For professional crews operating in the ultra-long-range heavy cabin segment, the 10X represents a meaningful competitive alternative that could reshape fleet acquisition decisions at the highest tier of Part 91K and charter operators. The aircraft's projected range of approximately 7,500 nautical miles enables true nonstop city pairs such as New York to Singapore or Los Angeles to Dubai, theoretically reducing the need for technical stops and the crew augmentation, customs coordination, and scheduling complexity those stops introduce. The EASy III flight deck, an evolution of Dassault's established fly-by-wire cockpit philosophy, is expected to offer a low-workload environment familiar to crews already typed on Falcon 900 or 2000 series aircraft, which could reduce transition training costs for operators running mixed Dassault fleets.

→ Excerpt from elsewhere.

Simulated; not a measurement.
{"formula": "Ca6Sn2Ge", "space_group": "P-62m", "property": "band gap under pressure", "method": {"name": "r²SCAN, from cells of slightly less and more volume with the shape and atoms relaxed, at 0 K", "program": "dft", "known_error": "In our tests of r²SCAN on nine mostly stiff crystals without moments, the gap's dE/d ln V was on average 1.0 eV from the measured one and its dE/dP 7 meV per GPa, though a soft crystal's error per GPa can be many times that."}, "caution": "Some of these results are doubtful; see the notes after them.", "structure": {"cell": {"a": 8.243, "c": 4.709}, "sites": [["Ca", "3f", 0.2473, 0, 0], ["Ca", "3g", 0.5864, 0, 0.5], ["Sn", "2c", "1/3", "2/3", 0], ["Ge", "1b", 0, 0, 0.5]], "relaxed_in": "r²SCAN", "starting_structure": "a calculated one from the Alexandria database"}, "values": {"gap_slope_with_pressure_meV_per_GPa": -23.1, "gap_slope_with_log_volume_eV": 0.87, "least_direct_gap_slope_with_log_volume_eV": 1.4, "hydrostatic_bulk_modulus_GPa": 37.7}, "ground_state": {"method": "r²SCAN", "program": "dft", "energy_above_hull_meV_per_atom": 34, "band_gap_eV": 0.06, "band_gap_with_spin_orbit_eV": 0.0, "magnetic_order": "none"}, "notes_on_the_results": {"notes": ["With 1% less and more volume (steps of 0.01 in ln V), and the shape and atoms relaxed, the pressure changes by +0.38 and −0.37 GPa, which is a bulk modulus of 37.7 GPa. Each 1% of volume changes a by 0.33% and c by 0.35%.", "The r²SCAN gap changes by −9 meV when squeezed and by +8 meV when stretched, so dE/d ln V is 0.87 eV and dE/dP is −23.1 meV per GPa.", "The least direct gap changes by −14 meV when squeezed and by +14 meV when stretched, so its dE/d ln V is 1.40 eV and its dE/dP is −37.1 meV per GPa.", "A slope of under 1 eV in the volume is within the method's error, so even its sign is unsure.", "Spin–orbit coupling closes the gap in r²SCAN, so these values, which leave it out, may be far off.", "The remaining notes are on the crystal's structure and ground state.", "In r²SCAN, a gap as narrow as this crystal's is often half the real one, or less."]}, "run_times": {"this_property": ["r²SCAN relaxation in a fixed cell, 5 runs (9 atoms, 396 k-points): from 7 s to 13 s (both of those: 2 steps) on 16 vCPUs (AMD EPYC), summing to 48 s.", "r²SCAN single point with band energies, 2 runs (9 atoms, 225 k-points, bands at 89 k-points): 15 s each on 16 vCPUs (AMD EPYC).", "r²SCAN single point with band energies (9 atoms, 112 k-points, bands at 77 k-points): 29 s on 4 vCPUs (AMD EPYC).", "Together these used 23 vCPU-minutes."]}}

The "fighter plane thrills" framing in the article's headline is partly marketing language but reflects a genuine engineering reality: Dassault's military aircraft experience produces aircraft with notably precise handling characteristics compared to some competitors, and high-speed cruise performance at altitudes that can reach FL510 delivers a ride quality and block time advantage on long-haul legs. Pilots who have flown Falcons consistently note the aircraft's energy management and control responsiveness as distinguishing features, attributes the 10X is designed to amplify at a larger scale. The near-supersonic cruise regime also has practical implications for flight planning, as crews must account for different fuel flow curves, potential airspace restrictions in certain regions for high-Mach operations, and Mach buffet margins that differ from conventional business jet profiles.

The Falcon 10X program enters a competitive landscape that has intensified substantially over the past several years, with Bombardier having delivered the Global 7500 into service and Gulfstream pressing forward with G700 and G800 certification and deliveries. Dassault's timeline delay — reflected in the "finally flies" framing — means the manufacturer enters this race later than planned, though the company has historically prioritized development rigor over speed to market, a posture that tends to produce mature aircraft at entry into service. For fractional ownership programs, flight departments evaluating their next-cycle heavy jet acquisitions, and charter operators building ultra-long-range capability, the 10X's first flight opens a formal evaluation window, though entry into revenue service and EASA and FAA type certification remain downstream milestones that will govern actual fleet planning decisions. The broader trend toward wider cabins, higher cruise speeds, and extended range as baseline expectations in the large cabin segment is one the 10X is clearly built to address, and its eventual certification will add meaningful pressure on competitors to accelerate their own next-generation programs.